Catherine Riegger, who provided the texts for Sunset and Rest (1933), was the daughter of Cowell's good friend, the composer Wallingford Riegger. The first noted performance was given by the contralto Radiana Pazmor (b. 1892) in a program of modern songs presented on 26 September 1933 at the studio of Doris Barr in the Russian Hill neighborhood of San Francisco. Sunset, which is dedicated to Pazmor, was described in a review of the concert as "rich in dramatic effect." Rest was described as having a "melody of interesting design - the vocal score suggesting concentric curves. It was written ... in Persian and Arabian folk idioms." Rest makes telling use of glissandi and graphic notation in the vocal line. In 1934, Rest was broadcast by radio to Moscow along with works by Ives, MacDowell, Gershwin, Copland, Gruenberg, and Piston. These songs were the only songs of his own which Cowell published in New Music (1938).

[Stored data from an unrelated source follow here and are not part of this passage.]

When Cd6Se5Te (space group Cm) (-1.6% biaxial strain in the (100) plane) is calculated with LDA, the strain energy per atom is 3.533 meV per atom and the average in-plane stress (tensile positive) is -1.153 GPa.
When Li3Bi (space group P63/mmc) is calculated with MS2, the volume is 20.7 Å³ per atom.
When BaSrTi2O6 (space group Fm-3m) is calculated with WC, the formation energy from the elements is -3.40 eV/atom.
When BiI₃ (space group P3̄1m) is calculated with r²SCAN+rVV10, the calculated minimum direct energy gap is 2.555 eV. Experimentally, BiI3 (R-3) has a smallest direct gap of 1.96 eV (single crystal, spectroscopic ellipsometry).
When ScInN2 (space group R-3m) is calculated with PET-OMat-S (machine-learned potential), the formation energy from the elements is -0.82 eV/atom.
When MnPd₂ (space group Pnma) (uniaxial strain ∥ [001]: +1%) is calculated with GGA-PBE, the calculated electronic band gap is 0.00 eV.
When CoAg2Al (space group P3m1) (spins ferromagnetic) is calculated with GGA-PBE, the formation energy from the elements is 0.04 eV/atom.
We ran PBE0 on HfSn₂SiO₈ (space group P3m1) and found that its calculated electronic band gap is 5.39 eV.
We ran GGA-PBE on 21R-SiC and found that its volume is 10.5 Å³ per atom. Measurements on SiC (P3m1) find a volume of 10.34 Å³/atom (diffraction).
When Ga₂AsBi (space group P4̄m2) (at the lattice parameters of In₂AsBi) is calculated with r²SCAN, the DOS within ~0.2 eV of E_F is 0.453 states/eV per atom and the mean Fermi speed is 8.680 10⁵ m/s.
When CdZnO₂ (space group R3m) is calculated with r²SCAN, the calculated minimum direct energy gap is 0.239 eV.
We ran r²SCAN on Ti₂InN MAX phase (uniaxial strain ∥ [112̄0]: -2.25%) and found that its DOS within ~0.2 eV of E_F is 0.486 states/eV per atom, its strain energy per atom is 5.625 meV per atom and its stress along the uniaxial loading direction (positive for tension) is -5.854 GPa.
When LiAlSn₂O₆ (space group R3) is calculated with rigid-ion Morse (force field), the volume is 10.6 Å³ per atom.
When Ti₂NbVO₈ (space group Cmm2) (uniaxial strain ∥ [010]: +2.4%) is calculated with GGA-PBE, the volume is 11.1 Å³ per atom.
When CuCl₂ (space group Fm3̄m) is calculated with PBE+D4, the formation energy from the elements is -0.13 eV/atom. Experimentally, CuCl2 (C2/m) has a formation enthalpy of -220.1 kJ/mol (298 K).
When TiSiO₄ (space group Cmmm) (uniaxial strain ∥ [001]: +3%) is calculated with HSE, the calculated minimum direct energy gap is 2.708 eV.
We ran HSEsol on InGaN₂ (space group P3m1) (external pressure of 6 GPa) and found that its calculated electronic band gap is 1.40 eV. When In0.5Ga0.5N (alloy, wurtzite, P63mc) is measured, the band gap is 1.75 eV (film, 295 K, optical absorption).
When Tl₂CoFeF₇ (space group Imma) is calculated with PBE+U, the largest on-site spin moment is 4.410 μB.
When Mg₂SSe (space group P4̄m2) (uniaxial strain ∥ [001]: +1.6%) is calculated with GGA-PBEsol, the volume is 24.3 Å³ per atom.
When PtPd₃Si₄ (space group Pm) is calculated with GGA-PBE, the DOS within ~0.2 eV of E_F is 0.254 states/eV per atom.
When Ga2In2AsSb3 (space group Pm) is calculated with GGA-PBEsol, the volume is 29.9 Å³ per atom.
When Cd₂ZnCl₆ (space group P3̄m1) (uniaxial strain ∥ [112̄0]: +3%) is calculated with r²SCAN+D3(BJ), the average electron effective mass is 0.38 m0.
We ran LDA on MgZnO₂ (space group P3m1) (+3% equibiaxial strain in (0001), other strain components zero) and found that its static dielectric constant κ is 8.4.
We ran LDA on GeO₂ (space group I4/m) (remark: doubtful: it includes the strain energy of another functional's geometry) and found that its total energy with respect to the rutile-type structure is 75.45 meV per atom.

CaKSbCl₆ (P312, No. 149) | MS2 | computed smallest direct gap: 3.777 eV
Ga₄InP₂As₃ (Imm2, No. 44), -1.5% (001) biaxial strain | r2SCAN | average volume per atom: 22.4 Å^3/atom
V5Mn4Cu (P4/mmm), at 9 GPa | AM05 | average DOS within approximately ±0.2 eV of the Fermi level: 0.554 states/eV per atom
Rb3RhO4 (I4/mmm) | SCAN (remark: doubtful: the run may have ended in a false, metastable or unconverged electronic or spin state) | magnetization M: 0.00 μ_B/atom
{"compound": "amorphous InGaZnO₄", "system": "O atom (bonded to 2 In, 1 Ga and 1 Zn; 3.34 Å from the defect) at an O vacancy (charge +2; the missing O was bonded to 3 In and 1 Ga; nearest metals In at 2.2 Å, Ga at 2.2 Å, In at 2.4 Å, In at 2.9 Å and Zn at 3.5 Å)", "method": "r2SCAN", "remark": "not checked against measurements; a learned potential made the glass; without the cell's charged background, about 0.2 eV higher per unit of positive charge; with the core hole its sign may differ", "initial-state O 1s binding-energy shift (relative to its element's mean in the defect-free film) [eV]": 0.70, "initial-state O 1s binding-energy shift (relative to the same atom without the defect) [eV]": -0.04}
{"compound": "α-cristobalite SiO2(101) with 4.9 single silanols per nm²", "system": "F atom (bonded to Al) of intact adsorbed AlF3, coverage 0.61 per nm²", "method": "r2SCAN ΔSCF on r2SCAN+rVV10 geometries", "remark": "not checked against measurements", "core-level F 1s binding-energy shift (relative to F bonded to Al in gaseous AlF3) [eV]": -2.03, "initial-state part of the F 1s shift (relative to F bonded to Al in gaseous AlF3) [eV]": -1.34, "final-state (screening) part of the F 1s shift (relative to F bonded to Al in gaseous AlF3) [eV]": -0.69}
formula; system; method; remark; result
a-In–Ga–Zn–O with cation ratio In:Ga:Zn = 3:1:1; "In atom (neighbours O at 2.14, 2.14, 2.15, 2.18 and 2.22 Å; nearest metal Zn at 3.02 Å; 4.5 Å from the defect) at an O vacancy (charge +1; the missing O was bonded to 3 In and 1 Zn; nearest metals In at 2.1 Å, In at 2.3 Å, Zn at 2.6 Å, In at 2.7 Å and Zn at 2.9 Å)"; LAK on r²SCAN geometries; "a learned potential made the glass; it may ionize in a larger cell; this form is never the stable one in HSE06"; "atomic s spin population ρs in the PAW sphere 0.005 electrons; np↑ − np↓ within the atomic PAW sphere 0.000 electrons; l = 2 spin population in the atom's PAW augmentation sphere 0.000 electrons"
amorphous form of InGaZnO4; "H atom (neighbours Zn at 1.65 Å (which has 3 O), In at 2.02 Å (5 O); nearest O at 2.51 and 2.53 Å; H at 1.91 Å) with the most spin in its sphere at an O vacancy holding two H (charge +1; as two H on metals; the missing O was bonded to 3 In and 1 Zn; nearest metals Zn at 1.7 Å, In at 2.3 Å, In at 2.3 Å, In at 2.5 Å and Zn at 3.0 Å)"; DFT-r2SCAN; "a learned potential made the glass; the structure isn't a minimum in HSE06; this form is never the stable one in HSE06"; atomic s spin population ρs in the PAW sphere 0.163 electrons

Calculated properties

Within PBEsol on HSE06 geometries, As on Si's site next to N on O's site in α-quartz SiO2 (P3221) (charge -1, spin 1/2, about C1 symmetry) (remark: this charge is never the stable one) is found to have a net unpaired spin on all arsenic atoms combined of 0.35 electrons, a net unpaired spin on all nitrogen atoms combined of 0.11 electrons, a net unpaired spin on all oxygen atoms combined of 0.51 electrons and a net unpaired spin on all silicon atoms combined of 0.03 electrons.
Within HSE06, the point defect V_As in AsGa (charge state 0, total spin 1/2, point group approx. Cs) (remark: this charge is never the stable one) is found to have a net unpaired spin on all arsenic atoms combined of 0.33 electrons and a net unpaired spin on all gallium atoms combined of 0.67 electrons.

First-principles data

Q: What does MACE-MPA-0 (machine-learned potential) give for PtPdFe3 [I4mm]?
A: The atomic volume is 14 Å^3/atom.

First-principles data

crystal & symmetry & case & theory & remark & result \\
\hline
Rb2BrI & P4/mmm & (110) surface, 14.2 Å film & HSE06@PBE & - & electron affinity 1.42 eV \\
Mg$_{2}$SSe & No. 156 & P atom occupying a Se lattice site (P$_{\mathrm{Se}}$) (site 1 of 2), 1 in 8 & DFT (PBE) & - & lattice constant a 4.114 Å; lattice constant c 13.56 Å; mean distance from the doped site to its 4 nearest neighbours 2.537 Å; change in volume per atom -0.302 % \\
cesium tetrafluorobromate & No. 12 & S atom occupying a Br lattice site (S$_{\mathrm{Br}}$) (site 2 of 2), 1 in 4 & revPBE & - & net spin moment of the cell 1 μB; largest spin moment on one atom 0.605 μB \\
Mg$_{2}$Pt$_{3}$O$_{8}$ & No. 166 & - & SevenNet-l3i5 (machine-learned potential) & - & volume 12.2 Å³/atom \\
Ti3MoSi2C6 & C2 & - & PET-MAD-S 1.6 (machine-learned potential) & - & energy of formation -0.11 eV/atom \\
ScAlN2 & P3m1 & neutral O interstitial, 36-atom cell, from the pure elements & MACE-MPA-0 (machine-learned potential) & - & defect formation energy -0.46 eV \\
W3MoO12 & P4 & Nb substituting for W (site 3 of 3), 1 in 6 & DFT (PBE) & doubtful & substitution energy -0.04 eV \\
In4GaAs5 & Imm2 & (100) surface, 4.3 Å film & DFT (PBE) & - & ionization energy 5.13 eV \\
Pt2GeSi & P4mm & (110) surface, 4.9 Å film & DFT (PBE) & doubtful: it includes the strain energy of another functional's geometry & surface energy 0.50 J/m2 \\
Si$_{2}$CGe & No. 160 & (11$\bar{2}$0) surface, 8.4 Å film & RPBE & - & work function 4.21 eV \\
HfZrTi4N6 & C2/m & neutral Ti vacancy (site 1 of 2), 24-atom cell & r2SCAN meta-GGA & - & density of states within about 0.4 eV of the Fermi level 0.335 states/eV per atom \\
In6Se5S & Cm & sheet, 2 layers & PBE0@PBE & doubtful & ionization energy 6.48 eV \\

- monoclinic TiGeO₄(001) in P2₁/c, 9.8 Å thin film: DFT-PBEsol EA 4.84 eV
- triclinic Al₈As₂PN₅ in P1, close dopant pair: DFT-PBE (remark: doubtful) pairwise interaction energy ΔE_int (positive = repulsive) 0.008 eV
- rock-salt barium telluride(110) in Fm-3m, 7.5 Å thin film: DFT-PBE surface energy σ 0.54 J/m2
- tetragonal sodium iron arsenide(100) in P4/nmm, 7.9 Å thin film: DFT (r2SCAN) (remark: doubtful: it includes the strain energy of another functional's geometry) surface energy σ 1.16 J/m2
- wurtzite cadmium sulphide, neutral S vacancy (V_S), cell size N_atoms = 36: DFT-PBEsol calculated widest band gap in the vicinity of the Fermi level 1.670 eV, calculated highest occupied to lowest unoccupied eigenvalue gap 1.670 eV [experiment: undoped CdS (greenockite, P63mc): band gap = 2.4 eV]
- orthorhombic chromium(III) oxychloride in Pmmn, ultrathin sheet, thickness of 3 layers: DFT (r2SCAN) hole effective mass (harmonic mean over directions) 0.858 m_e, maximum spin magnetic moment on a single atom 2.910 μ_B
- monoclinic InGaAlN₃ in P2₁: PET-OMat-S+D3(BJ) (machine-learned potential) formation energy from the elements -0.73 eV atom⁻¹
- trigonal InGaNAs in P3m1, neutral Ga antisite on the As site (Ga_As), cell size N_atoms = 36: DFT-PBEsol average outward breathing displacement of the defect's nearest neighbours 0.007 angstrom, greatest distance moved by any host atom 0.102 angstrom
- Pb4MoWO10 in Cm: SevenNet-0 (machine-learned potential) volume per atom 18.8 Å³ per atom
- alpha-PbO in P4/nmm, sheet, 1 layer: RPBE EA 1.49 eV
- Sn3SiGe4 in P-43m, Al substituting for Si, 1 in 4: DFT-PBEsol a-axis length 5.980 angstrom, mean dopant-site bond length (CN = 4) 2.506 angstrom, ΔV_atom/V_atom 0.543 %
- monoclinic ordered Ge₀.₄Si₀.₆(001) in C2/m, H-passivated thin film, t = 10.6 Å: AM05 (remark: doubtful: it includes the strain energy of another functional's geometry) surface formation energy with respect to the bulk and H₂ molecules 0.317 J/m2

Cowell wrote three settings of Robert Frost (1874-1963), the two solo songs recorded here and a choral setting of "Fire and Ice" for men's voices and band. On New Year's Eve of 1944 the Cowells were celebrating at home in Shady, New York. Cowell disappeared for three quarters of an hour during the festivities and returned with a newly composed song, The Pasture. Sidney sang it for their guests. The Pasture was formally premiered in a concert of contemporary music presented by the Common Council for American Unity in New York; Cowell accompanied the soprano Rose Walter. There is also a setting of this poem by Charles Naginski. In Spring Pools (1958) Cowell divides Frost's poem into three sections, the central being distinguished by dark, cluster-like chords which are totally unrelated to the vocal line whereas the outer sections are clear, cold, and spare in both the vocal line and accompaniment.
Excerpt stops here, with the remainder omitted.